Raw data needs preparation to be useful for research. In some cases, what is needed is cleanup and normalization; in others, tagging or categorizing dataset elements. Depending on the domain and kind of data, computers can do much of the necessary work, but some tasks, due to fuzziness or complexity in the data, are currently beyond the bounds of computation. Much data prep requires human eyes, human minds, human judgment, and human labor, a daunting demand when the size of many modern scientific datasets is measured in terabytes.
The Zooniverse project, an international effort initially based at Oxford University and now housed primarily at the Adler Planetarium in Chicago, offers a straightforward solution to this problem: divide the work into very granular tasks, gather a large crowd of science enthusiasts, and let them loose on the data. "Galaxy Zoo," the first Zooniverse initiative, asked participants to view images of galaxies collected by the Sloan Digital Sky Survey and to categorize their shapes, successfully engaging 130,000 participants who performed over 100 million distinct classifications. Subsequent projects have expanded the Zooniverse strategy into other scientific domains, asking volunteers, in one case, to help reconstruct historical climate data by entering records from the digitized images of ship logbooks.

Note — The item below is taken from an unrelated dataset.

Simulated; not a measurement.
{"formula": "LiCuCO3", "space_group": "P2_1/c", "property": "point defect", "of": {"defect": "Cu on Li's site"}, "method": {"name": "HSE06 supercell at one k-point, with the atoms held where r²SCAN left them after a search in PBEsol, and corrected for its size", "program": "VASP 6.6.1, with our DFT code for the band gap and the permittivities, and pydefect 0.10.1 for the correction", "known_error": "This sort of defect wasn't checked systematically, but donors' levels deeper than 0.1 eV were 0.3 eV from measured ones on average, and anion vacancies' 0.5 eV; it binds localised holes less deeply than our study in r²SCAN, by up to 2 eV in the widest gaps."}, "notes": ["Charges from +2 to −2 were calculated, in a supercell of 144 atoms whose images lie 9.3 Å apart. There, at one mean-value k-point, away from Γ, VASP relaxed 17 defect structures with PBEsol, and then, with r²SCAN, the best at each charge that the defect held. A relaxation stops, often at its first step in the second functional, once it is predicted to gain under 4 meV more in the first or 8 meV in the second, and that gain is counted. One that runs out of steps may have up to 50 meV left. The size correction (after Kumagai and Oba) uses a static permittivity of 6.3 to 9.9 by axis.", "VASP then ran HSE06 on four of the defect's structures and on the perfect cell, with the atoms held. Those are the states that were stable in r²SCAN or might become so, with any other spin that lay lowest in PBEsol but that neither of the two could hold, and the hybrid hasn't tested any other charge. The valence-band top is the perfect cell's highest level, moved by r²SCAN's step from its k-point to the true top, and the gap of 3.6 eV is HSE06's by our DFT code.", "An electron that might trap itself beside it wasn't sought.", "The remaining notes are on the crystal's structure and ground state.", "r²SCAN binds monovalent Cu in oxides too weakly against divalent Cu and the metal, by about 0.1 eV for each Cu atom in our test against measurement. So it makes Cu₂O unstable against CuO and Cu, though the real one is stable.", "r²SCAN puts Cu's and Ag's filled d levels too high, so such a compound's gap is typically 0.8 to 1.5 eV too narrow, and can close."], "caution": "Some of these results are doubtful; see the notes after them.", "structure": {"cell": {"a": 4.636, "b": 3.035, "c": 16.637, "beta": 95.21}, "sites": [["Li", "4e", 0.1754, 0.2492, 0.0609], ["Cu", "4e", 0.2976, 0.67, 0.7225], ["C", "4e", 0.2844, 0.17, 0.3831], ["O", "4e", 0.142, -0.0033, 0.3202], ["O", "4e", 0.1524, 0.2425, 0.445], ["O", "4e", 0.4417, 0.7386, 0.6177]], "relaxed_in": "r²SCAN", "starting_structure": "a calculated one from the Alexandria database"}, "values": {"stable_charges": null, "transition_levels": null}, "ground_state": {"method": "r²SCAN", "program": "our DFT code", "energy_above_hull_meV_per_atom": 35, "magnetic_order": "none"}, "notes_on_the_results": {"notes": ["Its levels in HSE06 aren't settled, since the study in r²SCAN, with self-interaction taken out, traps a hole on it, and the hybrid binds it less than that study does, and by under 0.6 eV if at all, on a structure from that study.", "Counting from the valence-band top, the study from r²SCAN's energies, in the same gap, has (+1/0) at 1.11 eV; (0/−2) at 2.50 eV. That study's energy at a charge of +1 isn't plain r²SCAN's, whose self-interaction tends to spread a carrier. The trapped hole's energy is taken from its orbital, as calculated in the same structure without that carrier.", "These further numbers aren't settled. By HSE06's own states, at +1, 0, −1 and −2, (+1/0) lies 0.30 eV above the valence-band top, and (0/−2) lies 0.99 eV below the conduction-band bottom.", "The remaining notes are on the crystal's structure and ground state.", "Learned potentials relaxed some other structures of this formula and put them higher, and DFT didn't calculate them, so one may still be lower."]}, "run_times": {"this_property": ["Our DFT code, r²SCAN single point (24 atoms, 40 k-points): 17 s on 4 vCPUs (Intel Xeon).", "Our DFT code, HSE06 single point with band energies (24 atoms, 50 k-points, bands at 1 k-point): 60 s on 16 vCPUs (AMD EPYC).", "Our DFT code, r²SCAN single point with band energies (24 atoms, 100 k-points, bands at 4 k-points): 6 s on 16 vCPUs (AMD EPYC).", "Our DFT code, r²SCAN DFPT Γ-point phonons, permittivity and Born charges with their ground state (24 atoms, 70 k-points, further k-points of its own for the field's response): 49 s on 16 vCPUs (AMD EPYC).", "pydefect, finite-size charge corrections, 25 runs: 2 to 6 s each on 4 vCPUs (AMD EPYC), summing to 1.7 min.", "Its runs, timed or not, include those on the perfect crystal, and the semilocal search for the defect's structures."]}}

Funds from this two-year grant will support the extension of the Zooniverse platform into new mechanics beyond image classification (for example, sound classification of whale songs, or tagging of species from video feeds), outreach efforts to identify scientific datasets that might be usefully improved through tapping Zooniverse volunteers, and activities to engage the large and growing community of the citizen scientists that participate in Zooniverse projects.